Manteau de la Vierge
Department of Art after 1800
Having learnt the basics of his craft in his father’s carpentry shop, painting company signboards and the prows of ships, Johann Baptist Reiter studied at the Academy in Vienna, where he was taught by Leopold Kupelwieser and Thomas Ender. His talent was soon recognised, so when he was forced to abandon his studies for financial reasons, one of his teachers helped him to obtain a grant. At the start of his career he concentrated mainly on biblical scenes, but his focus turned increasingly towards the lives of ordinary people. He achieved success as a young man, and his portraits and genre pieces made him the defining painter of the Viennese Biedermeier. He grabbed people’s attention by devising surprisingly innovative compositions and coming up with new themes as the subject matter for his paintings. One showed Louise Aston, a symbol of the emancipated woman, painted with short hair and dressed in men’s clothes, smoking a cigar (ca. 1847, Schlossmuseum Linz, Oberösterreichisches Landesmuseum). The portraits he produced in the second half of the 1840s and around the year 1850 are among his best works, while his pictures of children stand out for their extraordinary atmospheric appeal.
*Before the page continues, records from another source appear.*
Simulation summary

Compound	Symmetry	Case	expt.	Method	Remark	Result
InSiS3	C2/m, monoclinic	-	-	PET-MAD-S 1.6+D3(BJ) (machine-learned potential)	-	G_VRH 16.28 GPa; Young's modulus E in the Hill approximation 42.39 GPa; Voigt-Reuss-Hill Poisson ratio ν_VRH 0.302
SbNO	P32, trigonal	-	-	MS1	-	volume 17.2 A^3/atom
VPd5Zn	P4/mmm, tetragonal	-	-	DFT-LDA	-	formation enthalpy -0.25 eV per atom
TiNb5	C2/m, monoclinic	-	-	HSE06 hybrid DFT	-	formation enthalpy 0.02 eV per atom
TeO3	R-3c	-0.8% uniaxial strain along [0001]	-	G0W0+BSE	-	RI at 589 nm (incl. excitons) 2.070
Pb3SnSe3Te	R3m	-	-	HSEsol	doubtful	electron band mass 0.12 m₀
3R-gallium selenide	-	-	-	HSE06+D3	-	softest optical mode frequency at q = 0 (negative if unstable) 58.96 cm^-1
zirconium monogermanide	Cmcm, orthorhombic	biaxially strained by +1.5% in the (001) plane	-	PET-OMAD-S (machine-learned potential)	without LO-TO splitting	highest-frequency Γ mode without LO–TO splitting 244 cm^-1
Pd3In	Pmm2, orthorhombic	in the Pd3Ag lattice	-	HSEsol+SOC	-	calculated band gap 0.00 eV
ReRhCoSi	F-43m, cubic	in the MnRhCoSi lattice	-	r2SCAN meta-GGA	-	softest optical mode frequency at q = 0 (negative if unstable) 189.8 cm^-1
LiHg2TlTe2Se2	C2, monoclinic	-	-	HSE06 hybrid DFT	-	formation enthalpy -0.46 eV per atom
HfPtNiCu	Pmmm	-	-	HSE03	-	calculated band gap 0.00 eV
rubidium aluminate	I-42d, tetragonal	-	-	DFT-LDA	-	calculated band gap 4.16 eV
HfCuNiAl	F-43m	on the lattice of HfPdNiAl	-	r2SCAN meta-GGA	-	density of states within about 0.2 eV of the Fermi energy 0.438 states/eV per atom; avg. Fermi velocity v_F 4.266 10⁵ m/s; maximum spin magnetic moment on a single atom 0.000 μ_B; direction-averaged Drude plasma frequency 3.839 eV; product of resistivity and electron mean free path, averaged over directions 15.72 10⁻¹⁶ Ω m²
LaCuMnGe2	I-4m2	-	-	PBEsol+SOC	-	density of states within about 0.2 eV of the Fermi energy 0.514 states/eV per atom; maximum spin magnetic moment on a single atom 3.142 μ_B; magnitude of the largest atomic orbital magnetic moment 0.012 μ_B
L21 Co2FeIn	-	-	volume 11.67 Å³/atom (diffraction)	SevenNet-0 (machine-learned potential)	-	volume 13.3 A^3/atom
MoWAl	Fmm2, orthorhombic	-	-	r2SCAN meta-GGA	-	volume 15.5 A^3/atom
CdSnGeZnO4	Pm, monoclinic	under +3% shear between [010] and [001]	-	HSE06 hybrid DFT	-	calculated min. direct gap 2.117 eV; E_strained − E_unstrained 0.713 meV/atom; stress in shear 0.517 GPa
ordered Zr0.5Ti0.5Fe	P4/mmm, tetragonal	-	-	rMS-RPBEl	doubtful	avg. Fermi velocity v_F 3.437 10⁵ m/s
CdZn2Se3	Cc, monoclinic	-	-	GGA-PBEsol	-	volume 24.1 A^3/atom
Na2GeTeO6	R-3, rhombohedral	-	-	r2SCAN meta-GGA	without LO-TO splitting	highest-frequency Γ mode without LO–TO splitting 835 cm^-1
MgZnHg2S4	I-42m, tetragonal	-	-	r2SCAN meta-GGA	-	directionally averaged hole effective mass (harmonic mean) 0.339 m₀
As2OSe2	C2/m	-	-	DFT-LDA	-	directionally averaged hole effective mass (harmonic mean) 0.530 m₀
AuS2Cl	C2221, orthorhombic	-	-	DFT-LDA	doubtful: it includes the strain energy of another functional's geometry	formation enthalpy -0.25 eV per atom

Compound  Space group  Case  Functional  Result  lab value
YSc2Pb4  Immm  -  HSE06 hybrid DFT  frequency of the lowest Γ-point optical mode (negative values denote imaginary frequencies) -30.16 cm⁻¹  -
Ni3AgCu2Al2  R3m  -  MACE-MPA-0 (machine-learned potential)  frequency of the lowest Γ-point optical mode (negative values denote imaginary frequencies) 75.38 cm⁻¹  -
Zn7Al3  C2/m  -  PET-OMat-S (machine-learned potential)  frequency of the lowest Γ-point optical mode (negative values denote imaginary frequencies) 61.37 cm⁻¹  -
cubic BaZrO3  Pm-3m  -3% biaxial strain in the (110) plane  r2SCAN meta-GGA  frequency of the lowest Γ-point optical mode (negative values denote imaginary frequencies) 80.57 cm⁻¹; direction-averaged optical dielectric constant 4.501; directionally averaged long-wavelength refractive index 2.122  unstrained BaZrO3 (Pm-3m): electronic permittivity = 4
MgCdZn4O6  Cm  -  MACE-MPA-0 (machine-learned potential)  frequency of the lowest Γ-point optical mode (negative values denote imaginary frequencies) 84.65 cm⁻¹  -
AlAsSiS  P3m1  -  PBEsol+D3(BJ)  frequency of the lowest Γ-point optical mode (negative values denote imaginary frequencies) 76.94 cm⁻¹; absorption edge at α = 10 μm⁻¹ 2.329 eV; reflectance (589 nm) 33.25 %; refractive index at a wavelength of 589 nm 3.694; extinction coefficient k at 589 nm 0.319; refractive index at a wavelength of 193 nm 1.642  -
LaAuZnAs2  P3m1  -  DFT (PBEsol)  frequency of the lowest Γ-point optical mode (negative values denote imaginary frequencies) 43.51 cm⁻¹  -
Cs2NaP  P63/mmc  -  BLYP+D3(BJ)  frequency of the lowest Γ-point optical mode (negative values denote imaginary frequencies) 46.04 cm⁻¹  -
tetragonal Ga3AuY (I4mm); r²SCAN; average atomic basin volume of yttrium from Bader analysis: 16.6 Å3; average atomic basin volume of gold from Bader analysis: 26.2 Å3; average atomic basin volume of gallium from Bader analysis: 17.6 Å3
rhombohedral LuTlTe2 (R-3m); r2SCAN+rVV10; electron band mass: 0.47 m0
monoclinic WK2F7 (C2/c); r2SCAN+U; hole effective density of states (Nv) at 300 K: 1.2e+21 per cm³; VB1–VB2 splitting in the spin channel of the VBM: 0.00 eV; absolute VBM↑–VBM↓ separation: 2.99 eV
C10H6CuN6O8 (P-1); r2SCAN+rVV10; Cu 3d orbital occupancy per atom: 9.2; Cu 3d-band center vs. VBM (occupied states): -2.15 eV; C 2p orbital occupancy per atom: 2.4; C 2p-band center vs. VBM (occupied states): -5.83 eV; O 2p orbital occupancy per atom: 4.5; O 2p-band center vs. VBM (occupied states): -4.10 eV
tetragonal TiZr2HfO (P4/mmm); r²SCAN; shortest Ti–O bond length: 2.06 Å; shortest Zr–O bond length: 2.30 Å; shortest Hf–Zr bond length: 3.08 Å
monoclinic K2SbCl5 (P21/c); r2SCAN+rVV10; effective mass of conduction electrons along a direction inclined 9° to the reciprocal lattice vector a*: 1.1 m0; m_e*[010]: 2.1 m0; effective electron mass at 9° to the c direction: 5.8 m0
monoclinic NbAlSrO5 (C2/c); r²SCAN; elastic constant C46: 22.2 GPa
monoclinic Sr2BiCmO6 (P21/c); r2SCAN shifted to the HSE06 gap; calculated absorption onset relative to the band gap: 0.37 eV; direct absorption edge (α = 10 μm⁻¹): 2.97 eV; α at 589 nm (direct transitions only): 0.00 per μm; ideal solar cell efficiency η (thickness L = 0.5 μm, direct absorption): 6.1 %
orthorhombic Ni4MnLa (Cmmm); r²SCAN (remark: metallic, and in good metals electrons carry most of the heat); B/G: 2.41; longitudinal wave speed c_L: 4.97 km s⁻¹; transverse elastic wave velocity v_t: 2.57 km s⁻¹; mean sound speed: 2.88 km s⁻¹; θ_Debye: 349 K; glass limit of κ_lat: 0.93 W m-1 K-1
monoclinic SmLaNI2Br (C2/m); HSE06 (remark: 4f levels left out); calculated minimum direct band gap: 2.60 eV; calculated electronic band gap E_g with SOC included: 2.28 eV; calculated smallest same-k valence-to-conduction gap with SOC: 2.42 eV
rhombohedral Sn2Mg2Ca2Ba (R-3m); r²SCAN; Re(ε) at 633 nm: 14; imaginary part of the dielectric constant at a wavelength of 633 nm: 20
orthorhombic Sn4Cu4Sr3 (Immm), 119Sn nuclear gamma resonance (NGR) spectrum; r²SCAN; average isomer shift relative to CaSnO3 or SnO2: 1.86 mm/s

The painting entitled The Little Jewellery Dealer is one of Reiter’s most magical child portraits. It was executed in 1850 and became part of the public collection in Budapest in 1871, during the artist’s lifetime, thanks to the bequest of Mihály Erny. The young girl, shown in three-quarter profile, is standing at a table holding up a polished gemstone – perhaps a piece of rock crystal – to the light, gazing in wonder at its sparkling brilliance. She rests her other hand on the table, where various coloured jewels of different sizes lie beside a half-opened box. The flashes of light glinting on the polished stone and on the girl’s lips and eyes contrast sharply with the dark shadows. Among the brownish tones, touches of pale red appear on the girl’s mouth, her coral necklace and the pattern of her gently draping scarf. It is worth noting the rare square format and the close perspective of this painting. Though the identity of the model is unknown, she was also immortalised in another painting by the artist, entitled Children Playing with Cherries (1850, private collection).
This record is subject to revision due to ongoing research.